Give back, exactly as written, the lines from the beginning of the listing through the one that contains "trigonal Pd2Zn3; #164;".

■ **Information given**:
----------------------------------------

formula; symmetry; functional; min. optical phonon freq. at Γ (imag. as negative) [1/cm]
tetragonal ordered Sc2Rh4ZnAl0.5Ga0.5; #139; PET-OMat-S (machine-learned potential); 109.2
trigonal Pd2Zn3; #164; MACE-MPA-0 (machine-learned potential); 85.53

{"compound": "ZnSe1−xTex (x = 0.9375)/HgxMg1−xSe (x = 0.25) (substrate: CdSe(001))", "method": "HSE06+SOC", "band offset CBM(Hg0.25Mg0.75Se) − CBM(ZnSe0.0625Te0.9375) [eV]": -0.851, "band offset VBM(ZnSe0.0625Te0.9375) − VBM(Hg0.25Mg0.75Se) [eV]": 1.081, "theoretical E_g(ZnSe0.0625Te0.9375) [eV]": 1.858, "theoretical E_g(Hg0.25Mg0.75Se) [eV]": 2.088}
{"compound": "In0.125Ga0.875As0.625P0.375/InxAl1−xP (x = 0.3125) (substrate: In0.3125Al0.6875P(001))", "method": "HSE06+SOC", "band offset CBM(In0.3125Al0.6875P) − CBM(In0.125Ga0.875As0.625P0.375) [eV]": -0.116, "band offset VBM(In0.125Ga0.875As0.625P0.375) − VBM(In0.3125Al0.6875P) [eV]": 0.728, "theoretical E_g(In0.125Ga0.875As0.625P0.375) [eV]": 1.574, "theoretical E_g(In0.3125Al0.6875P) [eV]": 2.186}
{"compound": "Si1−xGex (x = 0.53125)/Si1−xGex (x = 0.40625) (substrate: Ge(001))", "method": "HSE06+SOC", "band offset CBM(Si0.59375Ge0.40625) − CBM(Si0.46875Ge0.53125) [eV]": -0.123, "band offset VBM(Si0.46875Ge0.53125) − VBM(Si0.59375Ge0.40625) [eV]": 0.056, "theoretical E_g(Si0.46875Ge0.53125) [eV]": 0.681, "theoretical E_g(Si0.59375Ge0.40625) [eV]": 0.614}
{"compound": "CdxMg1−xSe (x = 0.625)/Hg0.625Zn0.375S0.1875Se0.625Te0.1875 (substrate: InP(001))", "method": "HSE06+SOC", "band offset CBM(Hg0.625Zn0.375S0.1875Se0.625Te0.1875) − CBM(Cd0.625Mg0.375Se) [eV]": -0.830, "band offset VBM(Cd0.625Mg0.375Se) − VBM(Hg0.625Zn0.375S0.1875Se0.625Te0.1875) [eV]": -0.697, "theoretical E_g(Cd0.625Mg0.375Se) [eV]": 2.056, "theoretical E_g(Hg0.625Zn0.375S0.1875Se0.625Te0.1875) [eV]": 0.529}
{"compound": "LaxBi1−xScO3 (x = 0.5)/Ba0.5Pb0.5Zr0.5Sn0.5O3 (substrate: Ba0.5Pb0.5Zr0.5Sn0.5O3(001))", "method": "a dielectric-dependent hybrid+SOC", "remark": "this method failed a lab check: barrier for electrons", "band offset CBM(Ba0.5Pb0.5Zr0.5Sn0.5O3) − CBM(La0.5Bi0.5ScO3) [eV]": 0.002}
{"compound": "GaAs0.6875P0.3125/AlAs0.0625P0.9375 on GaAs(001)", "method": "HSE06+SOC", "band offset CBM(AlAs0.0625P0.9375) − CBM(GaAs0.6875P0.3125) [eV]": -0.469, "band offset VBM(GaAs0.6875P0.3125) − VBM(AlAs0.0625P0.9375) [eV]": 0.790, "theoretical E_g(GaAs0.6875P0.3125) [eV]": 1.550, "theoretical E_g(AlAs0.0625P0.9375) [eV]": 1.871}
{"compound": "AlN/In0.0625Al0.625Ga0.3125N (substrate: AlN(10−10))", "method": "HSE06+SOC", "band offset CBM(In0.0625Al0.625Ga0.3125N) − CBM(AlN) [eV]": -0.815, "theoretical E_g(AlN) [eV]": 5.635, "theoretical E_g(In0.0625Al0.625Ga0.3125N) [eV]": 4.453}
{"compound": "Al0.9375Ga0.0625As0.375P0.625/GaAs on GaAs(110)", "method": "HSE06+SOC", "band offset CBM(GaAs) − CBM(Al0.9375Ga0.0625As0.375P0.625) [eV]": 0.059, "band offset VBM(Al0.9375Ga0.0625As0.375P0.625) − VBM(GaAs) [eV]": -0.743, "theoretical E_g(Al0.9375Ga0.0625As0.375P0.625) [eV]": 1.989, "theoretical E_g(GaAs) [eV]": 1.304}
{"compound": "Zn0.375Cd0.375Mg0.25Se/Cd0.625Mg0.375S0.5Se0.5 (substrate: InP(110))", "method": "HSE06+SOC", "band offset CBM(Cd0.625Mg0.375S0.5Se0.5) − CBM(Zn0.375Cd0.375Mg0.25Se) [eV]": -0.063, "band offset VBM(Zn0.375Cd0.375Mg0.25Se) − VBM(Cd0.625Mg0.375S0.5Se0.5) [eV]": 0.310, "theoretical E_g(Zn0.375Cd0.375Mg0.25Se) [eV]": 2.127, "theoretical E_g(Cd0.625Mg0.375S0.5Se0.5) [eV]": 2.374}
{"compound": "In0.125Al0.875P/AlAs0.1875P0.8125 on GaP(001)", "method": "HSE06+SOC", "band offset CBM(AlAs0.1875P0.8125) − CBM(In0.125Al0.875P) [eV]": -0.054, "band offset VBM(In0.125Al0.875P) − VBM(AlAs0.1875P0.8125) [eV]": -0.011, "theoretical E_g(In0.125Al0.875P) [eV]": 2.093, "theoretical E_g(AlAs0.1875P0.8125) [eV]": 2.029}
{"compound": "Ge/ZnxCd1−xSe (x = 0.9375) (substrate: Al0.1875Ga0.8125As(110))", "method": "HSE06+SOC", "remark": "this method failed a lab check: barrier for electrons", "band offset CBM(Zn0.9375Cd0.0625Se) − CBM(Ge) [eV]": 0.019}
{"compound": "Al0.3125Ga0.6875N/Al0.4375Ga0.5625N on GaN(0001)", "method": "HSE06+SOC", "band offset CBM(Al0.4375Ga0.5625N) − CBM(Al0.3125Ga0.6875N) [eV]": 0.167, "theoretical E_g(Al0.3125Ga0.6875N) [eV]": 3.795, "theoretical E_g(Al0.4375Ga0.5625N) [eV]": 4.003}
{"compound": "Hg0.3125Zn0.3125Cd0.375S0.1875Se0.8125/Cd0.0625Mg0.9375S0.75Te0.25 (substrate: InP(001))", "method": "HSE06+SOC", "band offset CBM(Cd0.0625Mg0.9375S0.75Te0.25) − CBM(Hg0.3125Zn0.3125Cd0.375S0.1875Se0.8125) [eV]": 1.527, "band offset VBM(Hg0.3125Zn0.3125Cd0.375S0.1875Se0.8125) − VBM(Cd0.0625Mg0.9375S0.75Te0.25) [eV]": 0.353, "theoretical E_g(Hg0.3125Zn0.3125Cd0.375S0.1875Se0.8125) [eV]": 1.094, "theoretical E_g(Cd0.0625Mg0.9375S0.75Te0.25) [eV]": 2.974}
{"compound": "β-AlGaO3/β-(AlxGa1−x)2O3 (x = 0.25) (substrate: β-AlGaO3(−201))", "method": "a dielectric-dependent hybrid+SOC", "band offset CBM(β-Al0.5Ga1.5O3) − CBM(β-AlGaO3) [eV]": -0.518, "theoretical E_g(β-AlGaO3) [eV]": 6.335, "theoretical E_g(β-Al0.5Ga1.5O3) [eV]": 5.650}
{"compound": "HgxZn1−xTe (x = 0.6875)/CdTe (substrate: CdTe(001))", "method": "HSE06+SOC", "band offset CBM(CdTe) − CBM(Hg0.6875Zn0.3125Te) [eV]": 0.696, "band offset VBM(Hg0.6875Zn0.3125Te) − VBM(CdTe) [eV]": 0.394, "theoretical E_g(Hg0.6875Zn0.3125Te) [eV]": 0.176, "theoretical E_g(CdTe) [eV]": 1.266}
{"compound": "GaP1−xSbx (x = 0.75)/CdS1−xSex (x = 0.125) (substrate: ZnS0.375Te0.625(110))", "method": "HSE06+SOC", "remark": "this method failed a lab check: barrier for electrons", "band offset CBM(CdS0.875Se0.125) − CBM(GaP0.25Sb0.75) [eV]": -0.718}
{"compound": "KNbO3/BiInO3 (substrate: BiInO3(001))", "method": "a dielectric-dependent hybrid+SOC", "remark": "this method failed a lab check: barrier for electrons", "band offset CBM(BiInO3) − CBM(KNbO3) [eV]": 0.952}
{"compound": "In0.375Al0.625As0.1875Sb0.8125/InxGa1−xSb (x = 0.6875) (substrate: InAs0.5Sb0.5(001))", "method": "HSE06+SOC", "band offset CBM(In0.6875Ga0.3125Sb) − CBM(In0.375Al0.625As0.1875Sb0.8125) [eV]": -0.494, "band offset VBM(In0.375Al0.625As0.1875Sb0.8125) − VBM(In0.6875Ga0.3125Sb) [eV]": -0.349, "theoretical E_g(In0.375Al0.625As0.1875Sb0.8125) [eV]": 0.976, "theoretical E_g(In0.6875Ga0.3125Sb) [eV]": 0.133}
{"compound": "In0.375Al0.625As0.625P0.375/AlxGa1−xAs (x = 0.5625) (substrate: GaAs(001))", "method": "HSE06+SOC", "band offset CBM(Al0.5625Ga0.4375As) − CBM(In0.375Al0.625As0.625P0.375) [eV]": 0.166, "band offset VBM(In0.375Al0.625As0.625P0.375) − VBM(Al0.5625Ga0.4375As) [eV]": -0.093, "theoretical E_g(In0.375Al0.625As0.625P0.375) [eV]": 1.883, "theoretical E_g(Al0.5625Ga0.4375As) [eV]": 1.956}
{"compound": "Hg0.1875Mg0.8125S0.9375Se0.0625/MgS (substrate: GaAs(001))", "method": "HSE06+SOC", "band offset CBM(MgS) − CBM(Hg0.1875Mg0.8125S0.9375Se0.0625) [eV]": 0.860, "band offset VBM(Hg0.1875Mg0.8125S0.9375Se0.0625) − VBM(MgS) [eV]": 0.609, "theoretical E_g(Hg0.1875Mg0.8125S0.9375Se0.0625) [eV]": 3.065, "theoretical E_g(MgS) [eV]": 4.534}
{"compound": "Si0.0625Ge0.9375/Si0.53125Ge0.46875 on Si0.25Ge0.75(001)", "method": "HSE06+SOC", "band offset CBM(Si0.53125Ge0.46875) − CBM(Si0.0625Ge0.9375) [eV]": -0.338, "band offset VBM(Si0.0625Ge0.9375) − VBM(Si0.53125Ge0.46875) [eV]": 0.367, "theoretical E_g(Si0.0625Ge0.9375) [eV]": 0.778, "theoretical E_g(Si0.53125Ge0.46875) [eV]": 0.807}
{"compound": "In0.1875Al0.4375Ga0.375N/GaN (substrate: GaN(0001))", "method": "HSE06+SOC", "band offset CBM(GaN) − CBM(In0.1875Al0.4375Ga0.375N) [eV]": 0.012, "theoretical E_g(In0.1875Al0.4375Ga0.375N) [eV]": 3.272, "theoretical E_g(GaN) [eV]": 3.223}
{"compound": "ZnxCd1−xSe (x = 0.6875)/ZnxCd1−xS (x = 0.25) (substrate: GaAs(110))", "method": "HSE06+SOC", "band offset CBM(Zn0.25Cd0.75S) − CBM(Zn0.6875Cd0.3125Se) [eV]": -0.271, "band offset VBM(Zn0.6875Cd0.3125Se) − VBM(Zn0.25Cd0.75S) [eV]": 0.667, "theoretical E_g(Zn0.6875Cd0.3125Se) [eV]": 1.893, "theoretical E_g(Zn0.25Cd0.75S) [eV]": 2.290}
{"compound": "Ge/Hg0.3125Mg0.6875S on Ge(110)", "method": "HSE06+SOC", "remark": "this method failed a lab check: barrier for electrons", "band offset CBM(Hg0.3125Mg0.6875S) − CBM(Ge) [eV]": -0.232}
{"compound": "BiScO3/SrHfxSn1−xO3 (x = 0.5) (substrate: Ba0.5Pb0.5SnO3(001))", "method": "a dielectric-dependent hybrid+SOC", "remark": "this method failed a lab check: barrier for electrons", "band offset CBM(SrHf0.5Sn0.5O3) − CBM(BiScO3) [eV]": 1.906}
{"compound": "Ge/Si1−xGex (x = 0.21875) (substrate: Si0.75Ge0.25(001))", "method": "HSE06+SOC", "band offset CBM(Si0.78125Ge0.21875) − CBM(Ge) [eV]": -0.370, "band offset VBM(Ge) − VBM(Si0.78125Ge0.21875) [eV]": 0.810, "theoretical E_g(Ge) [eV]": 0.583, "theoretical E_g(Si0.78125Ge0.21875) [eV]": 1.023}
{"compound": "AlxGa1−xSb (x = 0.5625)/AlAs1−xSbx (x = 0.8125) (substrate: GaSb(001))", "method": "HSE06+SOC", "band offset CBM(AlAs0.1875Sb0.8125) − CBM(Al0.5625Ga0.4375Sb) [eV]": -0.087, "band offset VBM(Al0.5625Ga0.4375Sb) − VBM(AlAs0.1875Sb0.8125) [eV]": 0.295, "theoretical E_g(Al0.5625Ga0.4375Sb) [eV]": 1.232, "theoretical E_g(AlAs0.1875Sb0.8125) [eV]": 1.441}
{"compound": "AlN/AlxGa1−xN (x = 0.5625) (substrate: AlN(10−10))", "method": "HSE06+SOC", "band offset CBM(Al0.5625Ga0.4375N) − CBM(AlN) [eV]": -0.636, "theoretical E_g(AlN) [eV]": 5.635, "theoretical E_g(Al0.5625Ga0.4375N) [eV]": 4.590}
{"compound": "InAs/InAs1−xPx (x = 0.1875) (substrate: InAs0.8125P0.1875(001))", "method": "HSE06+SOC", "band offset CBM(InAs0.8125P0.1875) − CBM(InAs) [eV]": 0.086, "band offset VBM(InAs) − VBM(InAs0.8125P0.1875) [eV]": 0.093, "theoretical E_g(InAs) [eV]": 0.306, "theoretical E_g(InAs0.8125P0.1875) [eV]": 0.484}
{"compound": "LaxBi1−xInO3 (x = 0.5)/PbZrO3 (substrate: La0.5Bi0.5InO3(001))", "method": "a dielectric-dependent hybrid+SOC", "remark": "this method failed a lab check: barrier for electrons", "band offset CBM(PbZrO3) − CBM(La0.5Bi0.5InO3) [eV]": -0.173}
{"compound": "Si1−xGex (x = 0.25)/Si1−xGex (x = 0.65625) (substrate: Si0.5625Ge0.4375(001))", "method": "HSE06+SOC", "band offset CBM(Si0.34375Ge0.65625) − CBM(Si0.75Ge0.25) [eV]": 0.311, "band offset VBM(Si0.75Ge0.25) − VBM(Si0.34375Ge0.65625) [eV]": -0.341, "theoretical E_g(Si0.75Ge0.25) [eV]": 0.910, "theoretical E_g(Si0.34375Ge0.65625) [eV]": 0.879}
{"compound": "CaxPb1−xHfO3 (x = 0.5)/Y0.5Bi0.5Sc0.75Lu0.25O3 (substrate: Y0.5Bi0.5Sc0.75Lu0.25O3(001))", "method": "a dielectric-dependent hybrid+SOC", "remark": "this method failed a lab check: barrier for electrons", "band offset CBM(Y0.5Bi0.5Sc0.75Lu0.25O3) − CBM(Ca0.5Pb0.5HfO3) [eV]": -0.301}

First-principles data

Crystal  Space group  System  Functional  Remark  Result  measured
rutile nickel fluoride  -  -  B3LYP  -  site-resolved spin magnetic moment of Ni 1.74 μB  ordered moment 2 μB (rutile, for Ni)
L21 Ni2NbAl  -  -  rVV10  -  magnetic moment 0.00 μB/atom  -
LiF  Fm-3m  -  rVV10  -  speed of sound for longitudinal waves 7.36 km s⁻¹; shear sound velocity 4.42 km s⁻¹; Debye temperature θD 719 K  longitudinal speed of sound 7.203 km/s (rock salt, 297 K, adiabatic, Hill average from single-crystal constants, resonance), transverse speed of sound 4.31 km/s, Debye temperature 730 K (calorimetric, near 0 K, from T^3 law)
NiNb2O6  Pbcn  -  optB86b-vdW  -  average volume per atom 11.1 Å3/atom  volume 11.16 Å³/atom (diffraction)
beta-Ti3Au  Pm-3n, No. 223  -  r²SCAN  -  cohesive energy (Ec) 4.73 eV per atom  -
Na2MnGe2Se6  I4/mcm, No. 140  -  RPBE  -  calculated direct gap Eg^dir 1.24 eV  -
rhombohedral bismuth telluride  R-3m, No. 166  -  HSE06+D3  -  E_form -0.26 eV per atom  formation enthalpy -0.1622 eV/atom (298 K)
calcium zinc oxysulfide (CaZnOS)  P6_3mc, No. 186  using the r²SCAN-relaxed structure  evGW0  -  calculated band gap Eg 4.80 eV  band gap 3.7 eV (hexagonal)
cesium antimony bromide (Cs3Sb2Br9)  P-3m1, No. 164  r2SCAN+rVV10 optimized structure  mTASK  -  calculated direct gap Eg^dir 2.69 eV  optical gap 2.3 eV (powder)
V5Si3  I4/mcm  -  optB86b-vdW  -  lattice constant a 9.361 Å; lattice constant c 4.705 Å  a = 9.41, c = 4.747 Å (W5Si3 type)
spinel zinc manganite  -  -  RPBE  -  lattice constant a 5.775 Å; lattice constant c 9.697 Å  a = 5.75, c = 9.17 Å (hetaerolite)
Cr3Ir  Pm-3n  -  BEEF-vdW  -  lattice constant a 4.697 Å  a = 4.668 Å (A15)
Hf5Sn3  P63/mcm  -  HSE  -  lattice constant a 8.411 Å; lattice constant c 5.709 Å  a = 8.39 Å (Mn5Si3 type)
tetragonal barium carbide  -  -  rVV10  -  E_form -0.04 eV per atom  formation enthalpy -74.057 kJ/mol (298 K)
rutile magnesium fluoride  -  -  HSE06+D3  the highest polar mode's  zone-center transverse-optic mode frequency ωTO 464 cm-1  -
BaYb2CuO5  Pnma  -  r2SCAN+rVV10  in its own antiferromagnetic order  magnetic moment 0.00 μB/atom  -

----------------------------------------

■ **Exercise response**:
formula; symmetry; functional; min. optical phonon freq. at Γ (imag. as negative) [1/cm]
tetragonal ordered Sc2Rh4ZnAl0.5Ga0.5; #139; PET-OMat-S (machine-learned potential); 109.2
trigonal Pd2Zn3; #164; MACE-MPA-0 (machine-learned potential); 85.53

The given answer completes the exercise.